• Directions for this task:
According to the meetup page about Enterprising R, which component of the system serves as the data store?

• Exercise text:
——
Past Meetup

Enterprising R - Richard Volpato

This Meetup is past

33 people went

Location image of event venue

Details

Enterprising R

The R-Project has delivered a software platform that not only offers effective statistical tools, but also an expressive language lived by a vibrantly clever community of ‘data dons’ (see r-project.org and r-bloggers.com). I will be describing and showing elements of a corporate renovation in which R will routinely provide a ‘weightings regime’ to apply to surveys. For R to function in a corporate environment it has to be more than a set of tools on a desktop: it needs to be a ‘service’ that can communicate securely and reliably with other systems, schedule and prioritize requests of its services, and of course, enable users to select data, transformations to apply to data, view the results and verbalise relevant implications.

The components of this system include, beyond a specialised R package (CAL-R): MySql as a data store; Django, as the application server dealing with workflow, page delivery and tracking; Django-Piston, making the whole service available as a ‘RESTful service’ to the business. This all connects to R via Pyper (a piping system that maps R objects into Python objects and vice versa). The load and composition of tasks for CAL-R are controlled by a queuing/scheduling system based on RabbitMQ and Django Celery. The formatting and user manipulation of objects on the page (eg drag and drop, select etc) is delivered via jQuery (a JavaScript framework) and Protovis (a JavaScript implementation of ‘ggplot’ style graphics) renders custom interactive graphs in the browser (note: not just a pdf!).
——
• Input data:

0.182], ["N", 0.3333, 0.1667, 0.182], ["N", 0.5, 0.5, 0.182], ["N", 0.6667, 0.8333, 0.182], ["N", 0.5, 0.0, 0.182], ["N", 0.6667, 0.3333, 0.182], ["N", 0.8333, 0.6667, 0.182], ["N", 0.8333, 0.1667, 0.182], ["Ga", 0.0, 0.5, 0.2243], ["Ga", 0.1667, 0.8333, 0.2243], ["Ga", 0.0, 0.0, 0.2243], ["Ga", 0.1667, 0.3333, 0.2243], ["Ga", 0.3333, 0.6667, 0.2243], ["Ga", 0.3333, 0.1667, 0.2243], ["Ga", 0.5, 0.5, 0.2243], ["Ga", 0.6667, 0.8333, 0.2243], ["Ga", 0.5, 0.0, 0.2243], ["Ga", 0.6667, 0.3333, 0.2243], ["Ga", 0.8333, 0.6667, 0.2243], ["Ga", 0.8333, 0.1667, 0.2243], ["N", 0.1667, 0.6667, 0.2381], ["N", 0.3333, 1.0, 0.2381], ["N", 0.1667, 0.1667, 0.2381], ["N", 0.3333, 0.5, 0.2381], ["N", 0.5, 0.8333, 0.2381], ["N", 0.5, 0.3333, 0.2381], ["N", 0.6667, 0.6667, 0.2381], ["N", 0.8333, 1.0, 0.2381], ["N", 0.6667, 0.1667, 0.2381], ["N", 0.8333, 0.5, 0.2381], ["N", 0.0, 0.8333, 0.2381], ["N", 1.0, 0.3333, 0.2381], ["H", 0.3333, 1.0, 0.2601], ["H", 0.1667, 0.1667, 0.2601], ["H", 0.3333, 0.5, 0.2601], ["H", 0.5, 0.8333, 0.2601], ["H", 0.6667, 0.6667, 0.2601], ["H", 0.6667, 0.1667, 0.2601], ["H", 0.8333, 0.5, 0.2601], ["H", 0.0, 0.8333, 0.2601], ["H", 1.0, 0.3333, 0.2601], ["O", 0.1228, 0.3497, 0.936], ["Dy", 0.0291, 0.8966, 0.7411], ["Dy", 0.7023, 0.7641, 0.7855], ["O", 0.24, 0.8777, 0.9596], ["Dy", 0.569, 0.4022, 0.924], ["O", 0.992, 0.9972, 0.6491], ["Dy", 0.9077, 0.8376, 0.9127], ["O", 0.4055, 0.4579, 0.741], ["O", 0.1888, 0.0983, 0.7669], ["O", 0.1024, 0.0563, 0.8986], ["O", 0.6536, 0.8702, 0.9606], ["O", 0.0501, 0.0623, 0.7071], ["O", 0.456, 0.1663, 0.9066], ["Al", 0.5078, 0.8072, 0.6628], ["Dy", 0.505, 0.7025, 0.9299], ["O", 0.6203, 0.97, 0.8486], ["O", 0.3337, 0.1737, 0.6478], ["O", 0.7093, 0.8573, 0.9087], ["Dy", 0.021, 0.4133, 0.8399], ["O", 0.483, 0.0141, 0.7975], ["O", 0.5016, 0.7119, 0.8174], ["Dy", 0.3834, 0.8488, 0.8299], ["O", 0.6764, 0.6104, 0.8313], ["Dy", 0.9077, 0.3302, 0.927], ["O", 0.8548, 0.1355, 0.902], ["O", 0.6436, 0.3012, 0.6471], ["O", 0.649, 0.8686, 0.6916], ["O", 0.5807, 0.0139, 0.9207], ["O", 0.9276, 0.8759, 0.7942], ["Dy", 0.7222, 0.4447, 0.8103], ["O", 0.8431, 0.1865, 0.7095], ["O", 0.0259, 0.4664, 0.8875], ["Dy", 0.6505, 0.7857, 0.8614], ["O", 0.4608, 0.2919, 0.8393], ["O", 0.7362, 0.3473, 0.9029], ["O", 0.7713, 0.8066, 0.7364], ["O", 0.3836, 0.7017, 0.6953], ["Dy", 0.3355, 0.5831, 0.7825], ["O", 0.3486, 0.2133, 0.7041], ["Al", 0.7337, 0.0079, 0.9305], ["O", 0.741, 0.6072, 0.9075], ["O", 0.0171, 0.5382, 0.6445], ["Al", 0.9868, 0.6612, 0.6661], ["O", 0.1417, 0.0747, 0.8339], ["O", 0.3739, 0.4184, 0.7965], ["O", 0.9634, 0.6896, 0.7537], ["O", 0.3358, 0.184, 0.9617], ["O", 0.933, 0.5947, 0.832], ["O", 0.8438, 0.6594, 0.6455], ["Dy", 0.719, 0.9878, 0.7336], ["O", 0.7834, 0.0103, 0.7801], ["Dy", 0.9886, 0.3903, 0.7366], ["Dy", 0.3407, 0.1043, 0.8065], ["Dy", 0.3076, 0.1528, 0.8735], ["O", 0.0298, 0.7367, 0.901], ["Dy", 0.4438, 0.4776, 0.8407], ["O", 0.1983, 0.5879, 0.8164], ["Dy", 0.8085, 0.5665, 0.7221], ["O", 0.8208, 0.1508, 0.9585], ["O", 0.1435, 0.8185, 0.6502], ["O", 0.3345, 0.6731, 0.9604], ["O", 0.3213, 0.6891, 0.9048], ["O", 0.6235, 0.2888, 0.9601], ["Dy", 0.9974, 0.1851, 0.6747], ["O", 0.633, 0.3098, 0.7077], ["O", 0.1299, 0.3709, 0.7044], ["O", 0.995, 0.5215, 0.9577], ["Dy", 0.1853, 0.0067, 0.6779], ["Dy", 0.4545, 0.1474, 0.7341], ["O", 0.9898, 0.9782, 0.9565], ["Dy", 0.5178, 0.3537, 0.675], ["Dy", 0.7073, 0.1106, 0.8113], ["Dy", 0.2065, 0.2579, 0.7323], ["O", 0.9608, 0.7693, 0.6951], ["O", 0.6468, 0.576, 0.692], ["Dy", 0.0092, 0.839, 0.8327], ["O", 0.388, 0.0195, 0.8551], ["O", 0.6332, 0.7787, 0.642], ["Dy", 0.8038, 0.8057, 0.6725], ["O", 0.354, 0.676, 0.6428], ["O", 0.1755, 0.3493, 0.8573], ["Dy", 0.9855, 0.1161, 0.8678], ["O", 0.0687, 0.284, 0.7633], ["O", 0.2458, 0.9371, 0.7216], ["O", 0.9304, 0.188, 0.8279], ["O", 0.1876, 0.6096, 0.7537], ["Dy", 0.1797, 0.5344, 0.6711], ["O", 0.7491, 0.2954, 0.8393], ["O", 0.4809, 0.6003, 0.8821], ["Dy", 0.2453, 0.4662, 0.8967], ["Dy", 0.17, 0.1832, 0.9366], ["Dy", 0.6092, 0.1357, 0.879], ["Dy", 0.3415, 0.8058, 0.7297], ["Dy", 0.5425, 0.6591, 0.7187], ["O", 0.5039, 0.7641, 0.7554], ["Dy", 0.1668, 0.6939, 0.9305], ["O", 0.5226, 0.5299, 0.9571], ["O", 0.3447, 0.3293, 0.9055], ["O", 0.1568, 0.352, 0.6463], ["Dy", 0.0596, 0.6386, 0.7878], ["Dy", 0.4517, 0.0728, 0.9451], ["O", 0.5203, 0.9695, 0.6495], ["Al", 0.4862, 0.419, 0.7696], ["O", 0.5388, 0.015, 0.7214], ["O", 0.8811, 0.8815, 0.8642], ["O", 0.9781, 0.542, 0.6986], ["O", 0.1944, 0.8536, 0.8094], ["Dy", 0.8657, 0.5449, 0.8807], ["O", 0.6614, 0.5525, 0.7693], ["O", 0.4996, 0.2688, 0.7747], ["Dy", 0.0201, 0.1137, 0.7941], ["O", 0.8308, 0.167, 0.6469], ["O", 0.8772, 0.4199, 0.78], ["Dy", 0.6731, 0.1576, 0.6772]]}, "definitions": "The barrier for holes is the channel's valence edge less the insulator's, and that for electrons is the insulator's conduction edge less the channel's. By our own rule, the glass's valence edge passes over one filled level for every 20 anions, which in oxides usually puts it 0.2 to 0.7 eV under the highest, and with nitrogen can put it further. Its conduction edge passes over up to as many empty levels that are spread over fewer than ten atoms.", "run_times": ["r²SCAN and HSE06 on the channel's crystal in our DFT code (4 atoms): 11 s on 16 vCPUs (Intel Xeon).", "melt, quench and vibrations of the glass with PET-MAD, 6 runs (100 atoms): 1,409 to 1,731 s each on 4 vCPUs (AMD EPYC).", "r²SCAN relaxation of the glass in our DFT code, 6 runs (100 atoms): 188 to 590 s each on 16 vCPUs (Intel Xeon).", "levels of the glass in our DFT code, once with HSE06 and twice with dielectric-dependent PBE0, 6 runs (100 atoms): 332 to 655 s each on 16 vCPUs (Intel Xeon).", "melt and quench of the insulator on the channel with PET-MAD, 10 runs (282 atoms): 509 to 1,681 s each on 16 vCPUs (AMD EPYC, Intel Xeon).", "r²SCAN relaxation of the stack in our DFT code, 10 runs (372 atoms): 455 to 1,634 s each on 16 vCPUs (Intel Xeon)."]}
——
• Output below:
MySql